Enabling High-Level Machine Reasoning with Cognitive Neuro-Symbolic Systems
This addresses the limitation of current AI systems, like Large Language Models and self-driving vehicles, in handling novel situations robustly, which is crucial for broader adoption and safety in real-world applications.
The paper tackles the problem of enabling high-level reasoning, such as commonsense reasoning, in AI systems by proposing a hybrid framework that integrates cognitive architectures with neuro-symbolic components, using ACT-R as a central example.

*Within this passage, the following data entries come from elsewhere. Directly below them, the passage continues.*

Compound  Symmetry  Case  measured  Theory  Remark  Result
Mg7ZnO8  P2/m, #10  applied [100]–[010] shear of +1.2%  -  DFT-r2SCAN  -  direction-averaged hole mass mh (harmonic mean) 2.368 m0; strain energy 0.559 meV per atom; shear stress 1.604 GPa
KScHf2O6  P4/mmm, #123  -  -  DFT-r2SCAN  -  formation energy per atom -3.30 eV/atom
stannic oxide (SnO2)  P3221, #154  using the TiO2 cell parameters  unstrained SnO2 (phase not stated): band gap = 3.6 eV (bulk, approximate)  DFT-HSE06  -  calculated VBM–CBM gap 3.63 eV
Hf2ZrTaO8  Pmm2, #25  under biaxial strain of -0.5% in the (001) plane  -  revTPSS  doubtful  electronic density of states near the Fermi level (within about 0.4 eV) 0.289 states/eV per atom
KSc2CuO4  C2/m, #12  external pressure of 4 GPa  -  PET-MAD-S 1.6 (machine-learned potential)  -  volume 13.0 Å³ per atom
Co3Au3Sn2  R3m  -  -  MACE-MPA-0 (machine-learned potential)  -  volume 17.6 Å³ per atom
Sn4Se3S  Pm-3m  on the lattice of Pb4Se3S  -  CHGNet 0.3.0 (machine-learned potential)  -  frequency of the lowest Γ-point optical mode (negative values denote imaginary frequencies) -103.8 cm^-1
CoFe  R-3m, #166  -  CoFe (Pm-3m): net moment = 2.42 μB/atom (at room temperature, by vibrating sample magnetometry, on an annealed powder)  rSCAN  doubtful: it relaxed to a cell whose proportions differ from the given one's by over 8%  magnetic moment 2.34 Bohr magnetons per atom
Sn2PbSi  Pmm2, #25  under biaxial strain of +1.5% in the (001) plane  -  DFT (LDA)  doubtful  electronic density of states near the Fermi level (within about 0.2 eV) 0.060 states/eV per atom
Pt6AgIn  P4/mmm, #123  under biaxial strain of +2% in the (110) plane  -  DFT-r2SCAN  -  electronic density of states near the Fermi level (within about 0.2 eV) 0.885 states/eV per atom; strain energy 11.17 meV per atom; mean in-plane stress (negative in compression) 5.683 GPa
NbTi2W3N6  P3m1, #156  -  -  PET-OMAD-S (machine-learned potential)  -  formation energy per atom -0.98 eV/atom
high quartz (silicon dioxide)  -  under biaxial strain of -1.2% in the (10-10) plane  unstrained SiO2 (P42/mnm): optical gap = 8.75 eV (single crystal, 290 K, optical absorption threshold)  DFT-PBEsol  -  calculated lowest direct bandgap 5.720 eV
GaBSb2  P-4m2, #115  -  -  PET-OMAD-S (machine-learned potential)  -  frequency of the lowest Γ-point optical mode (negative values denote imaginary frequencies) 80.01 cm^-1
NbTi2VO8  Cmm2, #35  -  -  PET-OMat-S (machine-learned potential)  -  incompressibility 177 GPa
beta′-MoO3  P21/c  -  -  rev-vdW-DF2  -  minimum pair distance r_min around Mo sites 1.744 Å
Ge3Si3N8  Pm, #6  under uniaxial strain of +0.5% in the [001] direction  -  DFT-PBEsol  -  d_max from Ge to its first coordination shell 1.881 Å; ⟨ε⊥⟩ -0.146 %
Fe5Co2PdNi2  P4/mmm, #123  ε = +1.5% along [001], all other strain components zero  -  DFT-PBE  -  magnetic moment 1.90 Bohr magnetons per atom
NbRuN2  P-6, #174  -  -  DFT-PBE  doubtful: it includes the strain energy of another functional's geometry  formation energy per atom -0.30 eV/atom
TlVC2  R3m, #160  -  -  PET-MAD-S 1.6 (machine-learned potential)  -  formation energy per atom 0.89 eV/atom
indium(III) nitride (InN)  Fm-3m, #225  using the PrN cell parameters  -  DFT-PBE  -  ν_VRH 0.221
GeTi3O8  Pmmm, #47  using the HfTi3O8 cell parameters  -  GFN1-xTB (tight binding)  -  calculated lowest direct bandgap 1.436 eV
Hf7V  P-6m2, #187  -  -  DFT-PBEsol  doubtful  volume 20.7 Å³ per atom
HfVTi2O8  Pmm2, #25  -  -  DFT-PBE  -  largest local magnetic moment (spin contribution) 1.137 μB
LaNiGe  P21/c, #14  -  -  DFT-PBE  -  largest local magnetic moment (spin contribution) 0.000 μB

High-level reasoning can be defined as the capability to generalize over knowledge acquired via experience, and to exhibit robust behavior in novel situations. Such form of reasoning is a basic skill in humans, who seamlessly use it in a broad spectrum of tasks, from language communication to decision making in complex situations. When it manifests itself in understanding and manipulating the everyday world of objects and their interactions, we talk about common sense or commonsense reasoning. State-of-the-art AI systems don't possess such capability: for instance, Large Language Models have recently become popular by demonstrating remarkable fluency in conversing with humans, but they still make trivial mistakes when probed for commonsense competence; on a different level, performance degradation outside training data prevents self-driving vehicles to safely adapt to unseen scenarios, a serious and unsolved problem that limits the adoption of such technology. In this paper we propose to enable high-level reasoning in AI systems by integrating cognitive architectures with external neuro-symbolic components. We illustrate a hybrid framework centered on ACT-R and we discuss the role of generative models in recent and future applications.